In the case of a wafer shape constituted by a plurality of solid-state imaging elements 1, after the above-described processing is performed, a film is attached, and dicing processing is executed to execute individualization.

Here, in all of the manufacturing methods, the plurality of solid-state imaging elements 1 may be manufactured in units of wafers or in units of chips.

For example, the solid-state imaging element 1 according to the thirteenth mode can be manufactured by the nineteenth manufacturing method.

(Twentieth Manufacturing Method)

A twentieth manufacturing method will be described with reference to the accompanying drawings.

A basic configuration of the twentieth manufacturing method is the same as that of the nineteenth manufacturing method. However, the twentieth manufacturing method differs from the nineteenth manufacturing method in terms of the formation position of the through-hole 11.

The transparent substrate 3 is formed in the same manner as in the fourteenth manufacturing method.

Next, a coating liquid for the low-refraction film 20 is applied onto the upper surface of the formed sacrificial layer to form the low-refraction film 20.

In addition, a smoothing film is formed to cover the on-chip lens 4 of the substrate 2 having the element formed thereon.

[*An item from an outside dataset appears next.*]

{"compound": "(100) orthorhombic TiNiSi surface", "space_group": "Pnma", "system": "thickness t = 9.1 Å", "method": "r2SCAN", "remark": "doubtful: it includes the strain energy of another functional's geometry", "γ_surf [J m⁻²]": 2.85}
{"compound": "(0001) MoGaSi surface", "space_group": "P3₂12", "system": "thickness t = 8.8 Å", "method": "PET-OMAD-S (machine-learned potential)", "γ_surf [J m⁻²]": 2.17}
{"compound": "(100) o-HfO₂ surface", "space_group": "Pca2₁", "system": "thickness t = 5.2 Å", "method": "MACE-MPA-0 (machine-learned potential)", "γ_surf [J m⁻²]": 0.94}
{"compound": "(112̄0) Pd₂SeTe surface", "space_group": "P6̄m2", "system": "thickness t = 4.1 Å", "method": "LDA", "remark": "doubtful: it includes the strain energy of another functional's geometry", "γ_surf [J m⁻²]": 0.62}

In the present manufacturing method, the smoothing film is formed by, for example, the adhesive layer 10.

Next, the transparent substrate 3 is attached onto the smoothing film with the concave portion 41 side facing downward.

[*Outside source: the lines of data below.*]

Computed values

amorphous Si3N4 with 4.3 NH2 and 4.3 NH per nm², MoCl5 adsorbed on a full inhibitor layer of methanesulfonic acid (bound by MeSO3H + NH2* → CH3SO3* + NH3; 3.4 per nm²), 1.16 nm² cell by HSE06-D3(BJ)//r²SCAN+rVV10 (remark: not checked against measurements; one patch of a glass that a learned potential made; the slab has a lower form) -> molecular adsorption energy (negative if bound) -0.89 eV
amorphous InGaZnO4 of low density (5.24 g/cm³), Zn atom (bonded to 4 O at 1.93 to 2.04 Å), defect-free, quenched sample 4 by HSE06 on r²SCAN geometries (remark: such values missed their lab check; a learned potential made the glass) -> quadrupole coupling C_Q of ⁶⁷Zn 17.7 MHz
CuAl2 (I4/mcm), free-standing 1.72 nm diameter [001] nanowire, 78 atoms per repeat, as Al52Cu26 by PBEsol on rescaled r²SCAN geometries (remark: not checked against measurements) -> excess energy over the bulk crystal (0 K) 0.311 eV/atom, excess energy per nominal surface area (0 K) 1.49 J/m²
aqueous [TiO(CHO2)(OH)(H2O)3], octahedral, singlet, ligand bound by 1 carboxyl O; ligand, in any protonation state: formate by ωB97M-V/SMD//B3LYP-D4 with 12 explicit outer waters -> total intrinsic atomic orbital charge on the outer waters 0.11 e
monoclinic ZrO2 (P21/c), C on O's site next to C on O's site, charge +2, on the O site with 3 Zr at 2.05 to 2.16 Å, atom: C with 1 C at 1.25 Å and 3 Zr at 2.36 to 2.75 Å, part of the defect by PBEsol ΔSCF on r²SCAN geometries (remark: such values missed their lab check; less sure, as charge may have moved towards the hole) -> core-level C 1s binding-energy shift (relative to interstitial C at charge +4) -7.34 eV
zinc blende GaN with Ca on 33.3% of the cation sites and Ta on 16.7% of the cation sites, stress-free, one quasi-random Ga24Ca16Ta8N48 cell by r²SCAN+rVV10 -> volume per cation site 27.56 Å³
one Mo atom on free-standing monolayer 1H-MoS2 with Nb in place of one Mo by HSE06+rVV10 on r²SCAN+rVV10 geometries (remark: the same calculation in r2SCAN+rVV10 missed its lab check) -> energy relative to the free atom (at the transition state for passing through) -0.06 eV, energy relative to an adatom on the pristine sheet (at the transition state for passing through) 1.15 eV
CH3CHC adsorbed on Si-terminated ZrSi2(021) (axes c < a < b) by RPBE//rev-vdW-DF2 (remark: the same calculation in rev-vdW-DF2 missed its lab check) -> formation energy (against CH4(g) and H2(g)) 3.60 eV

Next, the rear surface side of the substrate 2 having the elements formed thereon is etched to thin the substrate 2 having the elements formed thereon.

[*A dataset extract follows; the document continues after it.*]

Within r²SCAN, Al2AgY (Cmcm) is found to have a bulk modulus of 88 GPa. Al2GaTe3 (C2/m) was studied in r²SCAN+rVV10, where its volume equals 31 Å³ per atom. Within r²SCAN, MgY2Ge2 (P4/mbm) is found to have a bulk modulus of 78 GPa. Within HSE, AlScMgO4 (R3m) (temperature: 300) is found to have a lattice thermal conductivity in its best direction at 300 K by the Boltzmann equation in HSE06 of 26.90 W/(m K), a mean lattice thermal conductivity with one isotope of each element at 300 K by the Boltzmann equation in HSE06 of 24.56 W/(m K), a share of the heat-carrying phonons' scattering that is by four-phonon collisions at 300 K by the Boltzmann equation in HSE06 of 5.5 %, a free path beyond which half of the heat is carried at 300 K by the Boltzmann equation in HSE06 of 70.0 nm, a lattice thermal conductivity along a at 300 K by the Boltzmann equation in HSE06 of 26.90 W/(m K) and a lattice thermal conductivity along b at 300 K by the Boltzmann equation in HSE06 of 26.90 W/(m K). Measurements on AlScMgO4 (R-3m) find a thermal conductivity of 6.2 W/(m K) (295 K, dc heated bar). NaClO4 (Pnma) was studied in r²SCAN, where its energy of formation equals -0.6 eV per atom. Experiment gives NaClO4 (Cmcm) a formation enthalpy of -383 kJ/mol (298 K). Within r²SCAN, the (0 1 0) surface of wurtzite-derived Mg2SbN3 is found to have a surface energy of 1.5 J/m². In2IrSr (Cmcm) was studied in r²SCAN+rVV10, where its bulk modulus equals 65 GPa. Within r²SCAN+rVV10, In3Te4 (R-3m) is found to have a volume of 31 Å³ per atom.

<Rear-Surface Wiring Processing>

Next, the transparent substrate 3 is etched to thin the transparent substrate 3.

Next, the metal for laminating the rear-surface electrodes on the rear surface side of the substrate 2 having the element formed thereon is bonded (see FIG. 56A).

Next, as illustrated in FIG. 57A, the through-holes 11 communicating with the concave portion 41 are formed.

However, in the present manufacturing method, as illustrated in FIG. 57A, the through-hole 11 is formed at a position capable of facing the outer circumferential region ARA2 so as to communicate with all of the sacrificial layers divided by the support portion 24.

In the present manufacturing method, the through-holes 11 are formed in the plate thickness direction and also formed on the side surface side of the transparent substrate 3. The processing for forming the through-holes 11 is executed by, for example, dry etching, wet etching, laser processing, or the like.

Next, as illustrated in FIG. 57B, the sacrificial layer is etched through the through-holes 11 to form the hollow portion 12.

The etching of the sacrificial layer is executed using, for example, a dry etching method. At this time, XeF₂, ClF₃, BrF₃, and the like can be exemplified as gas species used for dry etching.

The sealing member 13 may be or may not be formed.

When the sealing member 13 is formed, the through-hole 11 is closed and sealed with the sealing member 13.

For example, the solid-state imaging element 1 of the fifteenth mode can be manufactured by the twentieth manufacturing method.

Here, in all of the manufacturing methods, the plurality of solid-state imaging elements 1 may be manufactured in units of wafers or in units of chips.

(Operations and Others)

In general, flare occurs due to a diffraction phenomenon occurring when light incident a pixels is reflected by the on-chip lenses 4 (microlenses) that are periodically disposed, and occurs due to reflection of incident light at various angles, such as reflection approximate to perpendicularity and reflection in a distant direction, and occurs incidence on a pixel distant from a pixel on which incident light is to be incident.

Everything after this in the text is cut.